We blamed it all on my oldest daughter, Klein. We were at the airport last month, about to return home after a short vacation, when she said these words: “Great, we’re through security. Nothing bad can happen now.”

Immediately, the other four of us yelled at her: “Don’t say that!” “Did you really just say that out loud?” “Do you know what’s going to happen now?” I think Maura kicked her.

Of course you know what happened next: we sat on the runway for two hours and 45 minutes. The captain would give us updates over the intercom. Every time he spoke, he told us the problem should be fixed in 20-30 minutes. Every time, for almost three hours.

There was a family of four across the aisle from us, but one row back, and they didn’t speak English, only French. They kept trying to ask a stewardess a question, I think about a connecting flight in Philly. But the stewardess couldn’t answer because of the language barrier (which she made no attempt to solve – remember that, it will be key for later).

We take off, and – I’m not making this up – Klein says, “There, we’re ok. Nothing bad can happen now.” We spent the last almost-three hours complaining that she caused this delay, so you’d think she would never utter such optimism again. My shoulders dropped. I knew Klein had done it again, and I was right.

In the air, the French man across the aisle had an altercation with the stewardess. (Later, the FBI would call it an “assault.”) I saw everything: she was pushing the drink cart down the aisle when he began asking his questions again. The stewardess didn’t say, “I’m sorry, I don’t speak French,” and she didn’t ask if anyone nearby could translate. She just kept saying, “I can’t help you. I don’t understand what you’re saying.” So after a few minutes of the two of them going back and forth, she continued pushing the cart down the aisle. The French man grabbed her wrist to stop her.

That was not a good idea.

She started screaming and immediately grasped his wrist with her free hand to try to release her arm. She yelled (with quite a dramatic tone), “When we land in Philadelphia you are going to be arrested!” She headed to the front of the plane, and we never saw her again.

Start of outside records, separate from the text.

Q: What does ML-r2SCAN give for Re4V5 [I4/mmm, #139]?
A: The plasma frequency is 5.3 eV.

Q: What does ML-r2SCAN give for PSc3Cu2 [P6_3/mmc, #194]?
A: The plasma frequency is 2.7 eV.

Q: What does ML-r2SCAN give for InFe2Sc [P6_3/mmc, #194]?
A: The plasma energy in r2SCAN is 2.9 eV.

Q: What does ML-r2SCAN give for Ga4FeTc3 [P4/mmm, #123]?
A: The plasma frequency is 3.9 eV.

Q: What does ML-r2SCAN give for PtFe6Zn9La [Cm, #8]?
A: The plasma frequency is 3.1 eV.

Task: estimate the ML-r2SCAN result for Pd15As2 [R-3, #148].
Answer: plasma frequency 3.0 eV

Task: estimate the ML-r2SCAN result for Sc4FeRu3 [I4/mmm].
Answer: plasma frequency 4.4 eV

Task: estimate the ML-r2SCAN result for AlSr4Ge [C2/c, #15].
Answer: plasma frequency 1.9 eV

Q: What does ML-r2SCAN give for Al2Au2Zr [Pbcm, #57]?
A: The plasma frequency is 3.3 eV.

Task: estimate the ML-r²SCAN+rVV10 result for Y5Te4Se [I4/m, #87].
Answer: plasma frequency 3.9 eV

Task: estimate the ML-r2SCAN result for Cu6PtSb [Pm-3].
Answer: plasma frequency 4.9 eV

Task: estimate the ML-r2SCAN result for Au2La13 [P-1, #2].
Answer: plasma frequency 1.8 eV

Q: What does ML-r2SCAN give for InZnMg3 [C2/m, #12]?
A: The plasma frequency is 6.7 eV.

Task: estimate the ML-r2SCAN result for Au7Pd2Cu3 [R-3m, #166].
Answer: plasma frequency 6.7 eV

Task: estimate the ML-r2SCAN result for Mg8V5Si5Sn2Se8 [Pmmm, #47].
Answer: plasma frequency 1.8 eV

Q: What does ML-r2SCAN give for Zr4PdSe2 [Cmcm]?
A: The plasma frequency is 2.7 eV.

Task: estimate the ML-r2SCAN result for Ni9Dy5P7 [P-6, #174].
Answer: plasma frequency 1.8 eV

Q: What does ML-r2SCAN give for Pb4AuPt3 [P-3m1, #164]?
A: The plasma frequency is 5.5 eV.

Task: estimate the ML-r2SCAN result for InPt2Y6 [Immm, #71].
Answer: plasma frequency 1.6 eV

Q: What does ML-r2SCAN give for FeCo3Ni9Ru3Au8 [P-3m1]?
A: The plasma frequency is 4.3 eV.

Task: estimate the ML-r2SCAN result for Sn2PdMgSr [I-4m2, #119].
Answer: plasma frequency 4.4 eV

Q: What does ML-r2SCAN give for Cu5Pt6P [C2/m, #12]?
A: The plasma frequency is 4.9 eV.

Q: What does ML-r2SCAN give for GaPtHfSm [P4mm, #99]?
A: The plasma frequency is 4.0 eV.

Task: estimate the ML-r2SCAN result for Zn3Pd4MgBa2 [P-4m2, #115].
Answer: plasma frequency 4.0 eV

Q: What does ML-r2SCAN give for PtMg3 [I4/mmm, #139]?
A: The plasma frequency is 6.3 eV.

Task: estimate the ML-r2SCAN result for AlPt2Ce4 [C2/m, #12].
Answer: plasma frequency 2.0 eV

Task: estimate the ML-r2SCAN result for Y2CuAu [P21/m].
Answer: plasma energy in r2SCAN 3.3 eV

Q: What does ML-r2SCAN give for MoAl22Nb2Ti3Ca2 [R3m, #160]?
A: The plasma frequency is 2.3 eV.

Q: What does ML-r2SCAN give for GaBaAs [P6_3/mmc, #194]?
A: The plasma frequency is 1.2 eV.

Task: estimate the ML-r2SCAN result for Au4MgLa2Si3 [P2_12_12_1, #19].
Answer: plasma frequency 3.3 eV

Task: estimate the ML-r2SCAN result for Ni3Co2Mn [Pmmm, #47].
Answer: plasma frequency 6.1 eV

Q: What does ML-r2SCAN give for Zn3Rh2Pt [P4/mmm, #123]?
A: The plasma energy in r2SCAN is 6.2 eV.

an ML model of the study of adsorption in HSE06+D4 (starting from r2SCAN's structures) predicts that the monoclinic YHf₈FeN₁₂(100) surface (P2₁/c, #14) has an adsorption energy of S by HSE06+D4 of -1.57 eV. ML-RPBE predicts that the tetragonal GeEr₂Se₄(100) surface (I4̄2d, #122) has an adsorption energy of H by RPBE of 0.92 eV. ML-r2SCAN gives the (211) surface of Pt2B (I4/mcm) an adsorption energy of N by r2SCAN of -0.03 eV. ML-BEEF-vdW, on RPBE's structures predicts that the cubic V₆GaZn(100) surface (Pm3̄, #200) has an adsorption energy of H by BEEF-vdW of -0.85 eV.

MgMn2SnO6 in P63 / ML-r2SCAN+U and HSE06 / maximum e_31,f: 0.50 C m⁻²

Within ML-r²SCAN, Mn3Ga2Zn3 (#71) is found to have a reflectance (dip in reflectance) of 54.3 %.
Within ML-r2SCAN shifted to the HSE06 gap, Cs5AsO5 (#5) is found to have a predicted onset above band gap of 0.578 eV.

Keep in mind, the man didn’t speak English, so he didn’t understand her threat.

We could see a buzz going on in the plane’s kitchen. We knew what was happening, but the French guy across the aisle didn’t have a clue.

When we landed, our friend the captain makes this announcement twice: “Ladies and gentlemen, there is a safety issue on the plane. Even when the door is opened, do not get out of your seats.”

The doors open and four Philadelphia police officers board the plane. They come to the man’s seat and motion for him to get up. His wife and two sons stand up and start yelling in French. The stewardess pokes her head out of the kitchen, points to the man and says (with an even more dramatic tone), “Yes, that’s the man!”

He is escorted off the plane. An FBI agent boards and asks anyone who saw the “assault” to stay seated while all the other passengers leave the plane. That took a good 15 minutes, and then another 20 for the questioning.

Our trip home, which should have taken three hours, took seven. But it certainly was an adventure. I learned two things: never, ever touch a stewardess, which my husband Joe says everyone already knows. And if you’re feeling like everything is going well – keep it to yourself.